Theodore Luo Wang, Yongqiang Tian, Yiwen Dong, Zhenyang Xu, and Chengnian Sun
In Proceedings of the 28th ACM International Conference on Architectural Support for Programming Languages and Operating Systems, Volume 2, 2023
Compilation Consistency Modulo Debug Information (CCMD) is an essential compiler property that a production compiler should support: the compiler should emit the same machine code regardless of enabling debug information. CCMD is vital to developers’ experiences with debugging a production binary containing no debug information. To debug such a binary, developers need build another binary with the same compiler flags and enable debug information. Without CCMD, the machine code in the latter binary will be different, which can confuse the debugger, hide the bug, or even cause a miscompilation (as GCC once did with the Linux Kernel).
This paper is the first to introduce to the research community the validation of CCMD, a new research problem that has been overlooked for decades despite its importance. More importantly, we propose the first testing technique Dfusor to automatically validate CCMD for C compilers. At the high level, given a compilable program P as a seed, Dfusor automatically generates compilable program variants via multiple effective program transformations. Such variants can cause a compiler to emit more debug information than it would when compiling P, thus exercising more code paths in the compiler and increasing the chance to find CCMD bugs.
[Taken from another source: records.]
413 MAX phase AlTi4N3(0001)/cubic indium arsenide (111)A junction by r2SCAN+rVV10 => shortest distance across 2.60 Å, interface dipole 0.726 eV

DFT results

- monoclinic ordered Cd0.5Zn0.5Ag (space group C2/m, no. 12): r²SCAN lattice constant a 6.036 Å, lattice constant b 6.033 Å, lattice constant c 3.779 Å, density 9.497 g/cm³, mean distance to the nearest neighbour 2.846 Å, mean distance from Cd to its 12 nearest neighbours 2.906 Å
- monoclinic MgCuF4 (space group P21/c, no. 14): PBEsol lowest optical phonon at the zone centre (negative if imaginary) 76.43 cm⁻¹
- hexagonal BaPtZn (space group P63/mmc, no. 194), -1% uniaxial strain parallel to [11-20]: r²SCAN density of states within about 0.2 eV of the Fermi level 0.421 states/eV per atom, energy relative to the unstrained cell 0.401 meV/atom, uniaxial stress, positive in tension -0.482 GPa
- rhombohedral BaLa2SnO6 (space group R3, no. 146), -1.5% uniaxial strain parallel to [0001]: PBEsol calculated band gap 3.16 eV
- orthorhombic ScGeNO2 (space group Imma, no. 74): BLYP mean electron mass 0.98 m_e
- tetragonal ordered MgGe0.5Si0.5As2 (space group I-4, no. 82): PBEsol (remark: doubtful) mean electron mass 0.11 m_e
- monoclinic CaAl2O4 (space group P21/m, no. 11), +1.6% biaxial strain parallel to (001): PBEsol lowest optical phonon at the zone centre (negative if imaginary) 140.1 cm⁻¹
- LaAgOSe (space group P4/nmm), +2% uniaxial strain along [001]: r²SCAN+D3(BJ)-ATM volume 20.0 Å³/atom
- trigonal Bi4As2Se3 (space group P-3m1, no. 164), -2% uniaxial strain parallel to [1-100]: rVV10 (remark: without LO-TO splitting) top optical phonon 166 cm-1
- Ni5Al4Si (space group P4/mmm): HSE06 energy of formation -0.67 eV/atom
- tetragonal PtAu2Zn3 (space group P4/mmm, no. 123): PBEsol (remark: without LO-TO splitting) top optical phonon 196 cm-1
- orthorhombic ordered Hf0.5Ti0.5Si (space group Amm2, no. 38): r²SCAN phonon-limited resistivity at 300 K 15.7 μΩ cm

Our extensive evaluations of Dfusor demonstrate that Dfusor can produce variants that exhibit significant increases in the quantity and complexity of the emitted debug information, and thus has found new, real bugs in GCC and LLVM. With a sample of 100 variants derived from distinct seed programs, Dfusor introduces 214% more debug information entries and 36% more distinct debug information entries in the variants than the seeds, and improves the code coverage of GCC and Clang by up to 6.00% and 6.82%. More importantly, Dfusor has found CCMD bugs; within 10 months of development and intermittent testing, Dfusor has found 23 bugs (9 in GCC and 14 in Clang), with 3 confirmed and 18 fixed.